# PROMPT:
List every Kerberos security setting named in the mailing-list message on AutoFS and NFSv4 timeouts below.
** Opening EXTRACT TO READ block **
Re: AutoFS+NFSv4 server down = LOOOOONG timeout.

Carlos André <candrecn@xxxxxxxxx> · Wed, 12 Aug 2009 12:00:19 -0300

Hi Ian,
I'm getting crazy trying put "retry=" to work on mount... this option
just DONT WORK if use proto=tcp and/OR kerberos (sec=krb5/krb5i/krb5p)
like you can see on my previous emails...

I appreciate any help.

Carlos.

2009/8/12 Ian Kent <ikent@xxxxxxxxxx>:
> Chuck Lever wrote:
>> On Aug 11, 2009, at 8:41 AM, Carlos André wrote:
>>> This long timeout is good if workstation need mount a critical
>>> directory using /etc/fstab on boot (for example)..
>>> But in my case, using this loooong timeout doesnt make any sense,
>>> since autofs retry mount directory on-access. This in fact gives me
>>> alot of headaches, coz user login 'll just hangs if one server goes
>>> down for any reason, and will again hangs if user try access directory
>>> pointing to a NFS down server...
>>
>> "retry=0" means the mount command will fail as soon as the first
>> mount(2) system call fails.  When you set SYN retries to 1, this means
>> after 9 seconds, the connect fails, and that causes the mount(2) system
>> call to fail.
>>
>> Recent conversations with Ian suggested that a long timeout was desired
>> for automounter as well as other cases.  Ian, is there something else we
>> need to consider to determine the correct retry timeout for NFS/TCP
>> mount points handled via automounter?  How should mount.nfs wait so we
>> don't make other use cases worse?  (Looks like most of the history is
>> intact below).
>
> Of course we know that autofs is entirely at the mercy of mount(8) (and
> mount.nfs in particular). This has always been a difficult situation for
> the automounter because interactive mount invocations should wait. But I
> believe automount mounts should always time out quickly, but that leads
> to its own set of problems, especially when home directories are concerned.
** Closing EXTRACT TO READ block **
** Opening COLLECTED MATERIAL block **
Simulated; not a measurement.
{"formula": "Mg2Si2AsP3", "space_group": "C2", "property": "lattice thermal conductivity", "of": {"temperature_K": 600}, "method": {"name": "the phonons' Boltzmann equation with three-phonon, four-phonon and isotope scattering, and wave-like tunnelling between branches, on forces from r²SCAN", "program": "The DFT code, phono3py 4.13 and FourPhonon 1.3, with our own scripts for the force constants", "known_error": "In our test of r²SCAN near 300 K on 44 crystals that are bonded in three dimensions, it lay typically 13% above single crystals' measured values and 50% above polycrystals', and one in ten was off by a factor of 2."}, "notes": ["As and P are ordered here on sites with like surroundings, over which a real sample may mix them at random. The conductivity is the ordered model's. Scattering by disorder is left out, so the disordered alloy's may be several times lower, above all where it mixes unlike masses.", "The conductivity is a mean over directions, for the perfect lattice as it is at 0 K, whether or not that survives to this temperature.", "The force constants were fitted to the forces in 178 randomly displaced supercells, with Born charges found by perturbation theory with r²SCAN.", "The strongest bonds set the cubic forces' share, which says little of a loosely held atom.", "The carriers' medians are weighted by the heat that each mode carries, and that of the free path needn't be the product of the other two. These medians follow whichever modes still carry the heat, so more scattering can raise them.", "Branches are counted from the lowest at each wavevector.", "The phonons' mesh has 1,210 wavevectors, and a listed mode's share of the heat is that of all its equivalent wavevectors together. The modes nearest Γ also stand for the longer waves that the mesh misses, so their shares, and those of the lowest frequencies, depend on the mesh.", "Tunnelling between branches is in the conductivity, and is left out of the shares of the heat and of the medians.", "The grains' walls are taken to scatter every phonon. The values by axis within one grain have the bulk crystal's tunnelling.", "An element's sites are numbered in the order in which the structure lists them.", "Wavevectors q are in the reciprocal axes of the conventional cell.", "The remaining notes are on the crystal's structure and ground state.", "The gap in r²SCAN is typically 20 to 30% too narrow, by our tests."], "values": {"conductivity_W_per_m_K": 8.9, "conductivity_by_axis_W_per_m_K": {"a": 8.5, "b": 8.2, "c": 9.4}, "principal_conductivities_W_per_m_K": [8.2, 8.5, 9.9], "isotopically_pure_conductivity_W_per_m_K": 9.0, "conductivity_in_100_nm_grains_W_per_m_K": 4.9, "conductivity_by_axis_within_one_100_nm_grain_W_per_m_K": {"a": 4.7, "b": 4.7, "c": 5.2}, "frequency_below_which_heat_is_carried_in_100_nm_grains_cm-1": {"50%": 82, "90%": 206}, "percent_of_heat_by_the_lowest_three_branches_in_100_nm_grains": 67, "lattice_thermal_diffusivity_mm2_per_s": 4.8, "isochoric_heat_capacity_MJ_per_m3_K": 1.85, "heat_carriers": {"median_free_path_nm": 79, "median_speed_km_per_s": 3.6, "median_lifetime_ps": 20, "percent_of_heat_capacity_that_carries_half_the_heat": 0.69}, "frequency_below_which_heat_is_carried_cm-1": {"50%": 59, "90%": 160}, "percent_of_heat_by_frequency_cm-1": {"0 to 25": 9, "25 to 50": 30, "50 to 75": 25, "75 to 100": 14, "100 to 125": 6, "125 to 150": 5, "150 to 175": 4, "175 to 200": 2, "200 to 225": 2, "over 225": 4}, "percent_of_heat_by_branch": {"1": 29, "2": 29, "3": 23, "4": 2, "5": 3, "6": 2, "7 to 24": 12}, "modes_that_carry_the_most_heat": [{"branch": 3, "at": "q = (0, 0, 1/11)", "equivalent_wavevectors": 2, "frequency_cm-1": 43, "speed_km_per_s": 7.0, "lifetime_ps": 61, "percent_of_heat": 2.5}, {"branch": 2, "at": "q = (0, 1/11, 0)", "equivalent_wavevectors": 2, "frequency_cm-1": 23, "speed_km_per_s": 4.2, "lifetime_ps": 160, "percent_of_heat": 2.2}, {"branch": 1, "at": "q = (0, 0, 1/11)", "equivalent_wavevectors": 2, "frequency_cm-1": 20, "speed_km_per_s": 4.4, "lifetime_ps": 120, "percent_of_heat": 2.0}, {"branch": 3, "at": "q = (1/5, 0, −1/11)", "equivalent_wavevectors": 2, "frequency_cm-1": 46, "speed_km_per_s": 6.9, "lifetime_ps": 44, "percent_of_heat": 1.9}, {"branch": 3, "at": "q = (1/5, 1/11, 0)", "equivalent_wavevectors": 4, "frequency_cm-1": 58, "speed_km_per_s": 6.7, "lifetime_ps": 29, "percent_of_heat": 1.9}, {"branch": 3, "at": "q = (0, 1/11, 1/11)", "equivalent_wavevectors": 4, "frequency_cm-1": 57, "speed_km_per_s": 7.0, "lifetime_ps": 26, "percent_of_heat": 1.8}, {"branch": 3, "at": "q = (0, 1/11, 0)", "equivalent_wavevectors": 2, "frequency_cm-1": 36, "speed_km_per_s": 6.7, "lifetime_ps": 52, "percent_of_heat": 1.8}, {"branch": 1, "at": "q = (1/5, 0, 0)", "equivalent_wavevectors": 2, "frequency_cm-1": 28, "speed_km_per_s": 4.3, "lifetime_ps": 110, "percent_of_heat": 1.8}], "heat_capacity_weighted_anharmonic_linewidth_percent_of_frequency": 1.5, "cubic_forces_at_classical_thermal_displacements_percent_of_harmonic": 24, "four_phonon_percent_of_heat_carrying_phonons_scattering": 12, "tunnelling_percent_of_conductivity": 2}, "structure": {"cell": {"a": 11.771, "b": 5.752, "c": 5.788, "beta": 118.86}, "sites": [["Mg", "4c", 0.129, 0, 0.8723], ["Si", "4c", 0.127, 0.512, 0.3821], ["As", "2a", 0, 0.2937, 0], ["P", "2b", 0, 0.7171, 0.5], ["P", "4c", 0.2502, 0.2594, 0.7063]], "relaxed_in": "r²SCAN", "starting_structure": "a calculated one from the Open Quantum Materials Database"}, "ground_state": {"method": "r²SCAN", "program": "dft", "energy_above_hull_meV_per_atom": 3, "magnetic_order": "none"}, "notes_on_the_results": {"notes": ["The direction of the lowest principal value lies along b.", "The conductivity would be 15% higher without four-phonon scattering, and 1% lower in the relaxation-time approximation.", "Our own correction for the longest sound waves, which phono3py's mesh samples poorly, gives 14% of the conductivity.", "Tunnelling isn't calculated again for the mean values without four-phonon scattering, with one isotope of each element and in grains, but is held at 0.20 W/(m K).", "By the fitted force constants, the lowest optical mode at Γ is 114 cm⁻¹, with 37% of its kinetic energy on As, 30% on P (19% on P2 and 11% on P1) and 25% on Mg; and the lowest mode of the waves that double the cell, at q = (1, 0, 1/2), is 70 cm⁻¹, with 56% of its kinetic energy on As, 15% on Mg, 15% on P (14% on P2) and 13% on Si.", "A separate calculation of its harmonic spectrum, by frozen waves, found no imaginary mode at its own wavevectors."]}, "run_times": {"this_property": ["Drawing of randomly displaced supercells: 2 s on 4 vCPUs (AMD EPYC).", "r²SCAN single point, 70 runs: from 7 s (40 atoms, 2×2×2 k-mesh) to 18 s (40 atoms, 12 k-points) on 16 vCPUs (AMD EPYC), summing to 13 min.", "r²SCAN single point, 112 runs: from 10 s (24 atoms, 9 k-points) to 41 s (32 atoms, 12 k-points) on 4 vCPUs (AMD EPYC), summing to 39 min.", "r²SCAN DFPT permittivity and Born charges with their ground state (8 atoms, 96 k-points, further k-points of its own for the field's response): 26 s on 16 vCPUs (AMD EPYC).", "phono3py and FourPhonon, phonon Boltzmann transport with three-phonon scattering and randomly sampled four-phonon processes, after a fit of force constants to given forces (8 atoms, 1,210 three-phonon q-points): 4.5 min on 16 vCPUs (Intel Xeon).", "Together these used 7.5 vCPU-hours."]}}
** Closing COLLECTED MATERIAL block **
# RESPONSE FOR THIS EXERCISE:
sec=krb5, sec=krb5i, sec=krb5p